The Dark Side

For Poets United mid-week motif – the food we eat. For dVerse Poets, Open Link Night. Sorry for the long ass poem. When it comes to cheffing and cooking, I have diarrhea of the mouth.  As an aside, I am 4’10” and weigh 95 lbs.  When I was cheffing, I weighed 80 pounds.  This is for Jeff, Tony, and Jose.  Wish you were here.

The Dark Side
“And I don’t know a soul who’s not been battered
I don’t have a friend who feels at ease
I don’t know a dream that’s not been shattered
or driven to its knees” Paul Simon, American Tune

I walked out of the restaurant forever –
my knife roll in my hand.
I was burned out, drunk out, coked out.
I worked 14 – 16 hours a day, six days a week like many a chef.
My body was old before its time –
from standing long hours,
from lifting heavy stock pots, and sides of beef,
from putting up with bullshit from
a lot of male owners, waiters, lower chefs.
Every day in America at least one restaurant worker
commits suicide – I lost close three friends in three months
in 2018 to suicide – two by hanging,
one by purposeful drug overdose.
The food comes out to you all clean and arranged on a plate,
put down by a polite runner or waiter.
You don’t know the chef who prepared it.
You forget there is a human behind the food.
People who work in restaurants often do not
fit into Corporate America, Mid-America,
Family America.
Restaurants are like families – some
are totally dysfunctional, there is abuse, there is substance abuse.
Others are well organized and run like clocks,
some are supportive and kind.
I attempted suicide twice.
I finally bottomed out and got myself
to a 12 Step Meeting.
After being out of the industry for 25 years
I finally felt safe enough to volunteer
at a soup kitchen and food bank –
as one of their three cooks.
I am finally talking and writing about being a chef.
I am writing about my life as a chef –
before and after sobriety.
35 years drug free and sober.

If you or someone you know is considering suicide, please contact the National Suicide Prevention Lifeline at 1-800-273-TALK (8255), text “help” to the Crisis Text Line at 741-741 or go to suicidepreventionlifeline.org.

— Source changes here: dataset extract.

Calculated properties

With DD-PBE0 on HSE06 geometries, we obtain for interstitial vanadium in Si (charge +2, spin 3/2, about Td symmetry, nucleus: Si with 4 Si at 2.35 to 2.36 Å, 5.96 Å from the atom with the most spin, mean of 12 alike) (remark: the isotropic part lacks core polarization) a ²⁹Si isotropic hyperfine coupling constant of -1.26 MHz and an axial component b of the ²⁹Si hyperfine tensor (A∥ = a + 2b) of -0.20 MHz.

With PBEsol on HSE06 geometries, we obtain for substitutional vanadium on the Si site in α-quartz SiO$_2$ (P3$_2$21, no. 154) (charge -1, spin 1, about C2 symmetry, nucleus: Si with 4 O at 1.58 to 1.63 Å, 3.16 Å from the atom with the most spin, mean of 2 alike, the higher in isotropic coupling's size of 2 such) (remark: the isotropic part lacks core polarization) a ²⁹Si isotropic hyperfine coupling constant of -9.26 MHz and an axial component b of the ²⁹Si hyperfine tensor (A∥ = a + 2b) of -0.78 MHz.

With DD-PBE0 on HSE06 geometries, we obtain for the point defect Si$_\text{i}$ in beta-SiC (3C polytype, charge +1, spin 1/2, about Cs symmetry, nucleus: Si with 4 C at 1.85 to 1.97 Å and 1 Si at 2.48 Å, 2.48 Å from the atom with the most spin, mean of 2 alike) (remark: this charge is never the stable one; the state is in doubt; the isotropic part lacks core polarization) a ²⁹Si isotropic hyperfine coupling constant of -28.7 MHz and an axial component b of the ²⁹Si hyperfine tensor (A∥ = a + 2b) of 0.30 MHz.

With DD-PBE0 on HSE06 geometries, we obtain for O$_\text{N}$–Vac$_\text{N}$ in β-Si$_3$N$_4$ (P6$_3$/m, no. 176) (charge -1, spin 1/2, on the N site with 3 Si at a mean 1.73 Å and the N site with 3 Si at a mean 1.74 Å, about Cs symmetry, nucleus: Si with 2 N at 1.90 to 1.91 Å and 2 Si at 2.33 Å, with the most spin) (remark: the isotropic part lacks core polarization) a ²⁹Si isotropic hyperfine coupling constant of -251 MHz and an axial component b of the ²⁹Si hyperfine tensor (A∥ = a + 2b) of -70.2 MHz.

Back in the Summer of Big Hair


Back in the Summer of Big Hair

“Your best days are ahead of you. The movie starts when the guy gets sober and puts his life back together; it doesn’t end there.” ― Bucky Sinister, Get Up: A 12-Step Guide to Recovery for Misfits, Freaks, and Weirdos

Many years ago,
back in the summer of big hair
I was cheffing in a small restaurant in PTown.
I was turning out 500 covers a night
and sucking down cocaine like it was Vick’s vapo-rub.
I carried my addiction with me for years
along with alcohol.
I went in and out of lovers like I went through nightly covers –
an endless production of food.
One night sitting at the edge of the ocean,
feeling the water getting higher and higher and higher
I sat until I was almost covered.
It came to me –
stupid. You are killing yourself.
I stood up and slogged myself to the shore.
I bottomed out and went the way of 12 Steps.
I picked a good sponsor. I got sober.
I learned to live not high.
I went to Japan.
I learned to honor the seasons.
I learned to love myself.
I came back home to the South.
I learned how to really live.
It is now October,
October of the season and October of my years.
I sit up in my oak tree
and enjoy the peace of the woods,
the impossibly blue sky, the sound of animals.
I love October.
I love the autumn more than I ever
loved the burning hot summer of my youth.
I draw the bow across my violin and begin to play.

La Musica Notturna Delle Strade Madrid from my personal playlist, a short version from the movie at the end of Master and Commander

Why are all the sexy guys chefs and…geeky?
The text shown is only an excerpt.